Shelby Fox, Knight Nonprofit Center
I like people to email me so it is in writing and it is easier to keep up with and forward to appropriate parties ect. But it isn’t anything formal and no forms.

 

Alexis Paza, Tides
Hi! Here at Tides Converge we have three different options for our 75 tenant organizations:

  • For standard maintenance requests (lightbulbs out, drippy sink, etc), we use “Angus AnyWhere”, a service portal managed by our onsite property manager and building engineer. Every tenant organization has a standard log-in and when making a request they list their location, the request type, and can attach photos/docs, if needed. Our building engineer manages the queue and prioritizes requests, though the property manager can check in at any time with his own log-in to manage/support. Simple and functional.
  • For Tides’ staff (we’ve got 90 folks onsite), we have built a ticketing system within our Salesforce portal called Internal Service Requests. Our Facilities Coordinator manages the tickets pulled for facility-related requests, our IT department manages tickets for IT-related requests, etc. When creating a ticket, you receive an email with a link, then that link will take you directly to a page where you can track updates, upload photos, “tag” folks who might want to stay updated on the request, etc. Very functional.
  • We also have a few subtenants who are within Tides’ internal office space, so their maintenance requests come directly to Tides’ facilities team instead via a generic email. When a subtenant sends an email to this account, it ends up in the entire team’s inbox, though typically our facilities coordinator fields all requests. This is a bit of a holdover from years past when we didn’t yet use Salesforce, but because there are only a handful of subtenants and the number of facilities requests are low, we’ve kept this as the process for now.

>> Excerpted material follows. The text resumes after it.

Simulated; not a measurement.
{"title": "GeHF leaving (*Si)GeHF₂, on Si(111), with one H on each top Si atom", "sort": "elimination of a divalent product", "process": "chemical etching, by neutral molecules or atoms in a vacuum, with no ions, light or solvent", "equation": "(*Si)GeHF₂ → *SiF + GeHF(g)", "notation": "A star marks an atom that is bound to the rest of the solid, a dot a dangling bond, and (g) one molecule or atom in the gas.", "surface": "Si(111), with one H on each top Si atom. In place of one H, a further Ge atom with H, F and F was bound to the surface.", "series": [{"series": "A surface atom hands back one end group and leaves with two (the surface: Si(111), with one H on each top Si atom; the site: 1; the atom's end groups: HF₂; the atom's bonds to the solid: 1; the added atom: Ge)", "what_changes": "the group that moves", "here": "F"}, {"series": "A surface atom hands back one end group and leaves with two (the surface: Si(111), with one H on each top Si atom; the site: 1; the atom's bonds to the solid: 1; the added atom: Ge; the group that moves: F)", "what_changes": "the atom's end groups", "here": "HF₂"}, {"series": "A surface atom hands back one end group and leaves with two (the surface: Si(111), with one H on each top Si atom; the site: 1; the atom's end groups: HX₂; the atom's bonds to the solid: 1; the added atom: Ge; the group that moves: X)", "what_changes": "the halogen X", "here": "F"}], "method": {"slab": "The slab was cut from the bulk crystal, with 3 bilayers and an H-capped back. The lowest bilayer and its H are held. For this record DFT relaxed all but the 27 held atoms of the slab's 75 (GeSi₅₄H₁₈F₂), in a periodic cell of 11.53 by 11.53 Å at 120° (1.15 nm²) that is 25 Å high.", "dft": "Plane-wave PAW DFT, with a cutoff of 570 eV (around which the plane waves fade out), a 2×2 mesh of k-points shifted from Γ by 0.5 and 0.5 of a step, Gaussian smearing of 0.01 eV and a dipole correction. Each gas is one molecule in a box, at the same cutoff. Structures were converged on r²SCAN+rVV10's own forces, to 0.03 eV/Å unless a doubt says otherwise, by our optimiser, in which a learned potential only chooses the next point. Each energy is then a single point with a search for lower electronic states, magnetic ones included. The values in HSE06-D3(BJ), rev-vdW-DF2, RPBE and ωB97M-V are such single points on r²SCAN+rVV10's structures, and not those methods' own minima or saddles. RPBE has no dispersion term, so can put a state that dispersion binds, as it does a large adsorbed molecule, far too high.", "search": "Paths were searched with the potential PET-MAD (PET-MAD-S 1.6, learned from r²SCAN without spin), with D3(BJ) added. From 2 choices of reacting atoms it relaxed 111 poses with the bonds half made, tried to climb from 17 of them to saddles, and drove the bonds from 10 other starts, and found 21 paths, repeats included. 4 of the lowest paths were then tried in DFT. The record gives the lowest, preferring those without side reactions. Each saddle has a negative curvature in DFT, and was followed down on both sides. A lower path, or another reaction altogether, may exist. Beside those counts, a second search from 33 new starts, with another learned potential, offered DFT two further paths. The lowest product was also sought by a second search, from new starts.", "clusters": "A value “on a cluster” is the slab's in ωB97M-V, plus the named method's less ωB97M-V's on H10F2GeSi4, which is cut from each structure around the reacting atoms, with H on its 9 cut bonds. A gas is its own cluster. Those runs are the DFT code's, all-electron and scalar-relativistic, with the functionals in x2c-TZVPPall with added diffuse functions, and with no counterpoise correction. CCSD(T) is on restricted Hartree–Fock orbitals, with a frozen core and frozen natural orbitals, in x2c-TZVPPall, and MP2 adds the step to x2c-QZVPPall with diffuse functions, without extrapolating. Whatever the cluster 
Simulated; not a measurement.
{"formula": "Nb3Zn3C", "space_group": "Fd-3m", "property": "plasma frequency and Fermi velocity", "method": {"name": "r²SCAN", "program": "The DFT code and BoltzTraP2 26.3.1", "known_error": "In our tests on 28 metals, its plasma frequencies missed the measured ones by 13% in the median and were mostly too high, most of all in the magnets Fe and FeSn, at 1.7 and 2.6 times the measured."}, "notes": ["BoltzTraP2 interpolated the bands from 328 irreducible k-points. The sums over the Fermi surface are at 300 K, without spin–orbit coupling. The plasma frequency is Drude's, unscreened. All electrons are taken to have one mean free path λ, which isn't calculated. Correlations that make electrons heavier are left out."], "values": {"plasma_frequency_eV": 1.62, "rms_fermi_velocity_1e5_m_per_s": 2.19, "resistivity_times_mean_free_path_1e-16_ohm_m2": 44.4}, "structure": {"origin_choice": 2, "cell": {"a": 11.72}, "sites": [["Nb", "48f", 0.4445, 0.125, 0.125], ["Zn", "16c", 0, 0, 0], ["Zn", "32e", 0.2067, 0.2067, 0.2067], ["C", "16d", 0.5, 0.5, 0.5]], "relaxed_in": "r²SCAN", "starting_structure": "a calculated one from the Alexandria database"}, "ground_state": {"method": "r²SCAN", "program": "dft", "energy_above_hull_meV_per_atom": 0, "magnetic_order": "none"}, "notes_on_the_results": {"notes": ["On their own k-mesh, these sums have 0.30 states per eV and atom at the Fermi level."]}, "run_times": {"this_property": ["r²SCAN single point with band energies, 9 runs (28 atoms, 5×5×5 k-mesh): from 16 s (bands at 29 k-points) to 91 s (bands at 320 k-points) on 16 vCPUs, summing to 7.5 min.", "BoltzTraP2, band interpolation and Boltzmann transport, 5 runs (28 atoms, 7 bands): from 2 s (29 irreducible k-points) to 7 s (328 irreducible k-points) on 4 vCPUs (AMD EPYC), summing to 19 s.", "Together these used 2.0 vCPU-hours."]}}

We also welcome a “come and see us” approach, but because we want to set a good example, we either help the person pull a repair ticket via one of the above systems or do it on their behalf with them standing there.

Both the Angus Anywhere and Salesforce ticketing systems work really well for a campus our size because you can track updates (like “waiting for replacement part, estimated time 3 weeks”) that are visible to both the staff member and the person requesting the service. The shared email account is less effective simply because it’s email-based, so it’s not always clear who is taking care of it or if it’s been resolved, and updates are also sent via email and can clog folks’ inboxes.

Reach out directly if you’d like more details – hope this is helpful!

 

Charlene Altehain, Glasser/Schoenbaum Human Services Center
We built a form into our website so the agencies can submit a work order. I’ve attached a link at the bottom. We like that there’s a trail for the order and the form numbers them which gives us additional tracking capabilities. We’ve had a lot of success with this, but that doesn’t mean agency staff doesn’t occasionally call, email, or come by to report an issue. We try to direct them to the website to use the form, but with over 180 staff at the agencies, we have to go with the flow sometimes. Hope that helps.